According to the article on Emptied House, in which mountains is the village with the old stable located?

[Study text Boundary: Start]

Emptied House: A Stable Reborn in Rural Segovia
estudio veintidós converted the remains of an old stable in Soto de Sepúlveda, Segovia into a 207 m² seasonal house with a central courtyard pool.
Spain is full of empty rural buildings. The villages of Castile and León, in particular, are dotted with houses, stables, and barns that lost their original use decades ago and are now slowly weathering back into the landscape. Emptied House, a 207 square metre seasonal refuge in Soto de Sepúlveda, Segovia, completed in 2025 by estudio veintidós, is one of the more careful answers to what to do with one of them.
The brief was simple. Take the remains of an old stable in a small village in the Riaza Mountains and turn it into a house for occasional use. The architects, Alejandro Infante and Javier Muñoz Godino, chose to do as little as possible to the existing structure and as much as necessary to make a contemporary house possible inside it. The result is a project that is more about restraint than invention, and that is exactly what the situation called for.

[Study text Boundary: End]
[Listed records Boundary: Start]

Computed values

With r2SCAN meta-GGA, we obtain for SnBaSSe (#25) a hole conductivity effective mass (directional harmonic mean) of 0.192 m0.
Calculations on In6PSb5 (#21) (shear strain of +2.25% between the [100] and [010] directions) with DFT (PBEsol) (remark: without LO-TO splitting) yield a highest phonon wavenumber at q = 0 (without LO–TO splitting) of 285 cm^-1.
With r2SCAN meta-GGA, we obtain for CsK3Pb4O6 (R3) a hole conductivity effective mass (directional harmonic mean) of 0.361 m0, a maximum zone-centre vibrational frequency of the computational cell of 578.3 cm^-1 and an energy relative to the composition-weighted average of K2Pb2O3 and Cs2Pb2O3 in their I213 forms of 14.97 meV atom⁻¹.
Calculations on ordered Na0.5Li0.5BeBi (#164) with PET-OMat-S (machine-learned potential) (remark: doubtful: the cell is unstable against strain in DFT) yield a c11 of 80.88 GPa, a c12 of 28.63 GPa, a c13 of 14.34 GPa, a c33 of 36.06 GPa and a c44 of -3.37 GPa.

Calculated properties

r²SCAN predicts that orthorhombic Mg2InPN4 (Pmn2_1) has an ion-clamped dielectric constant of 4.69, a frequency of the softest optical mode at the Brillouin-zone center of 111 cm^-1, a highest optical phonon frequency for q → 0 including the nonanalytic term of 984 cm^-1 and a mean polar phonon frequency of 389 cm^-1.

[Listed records Boundary: End]

Task response:
The Riaza Mountains.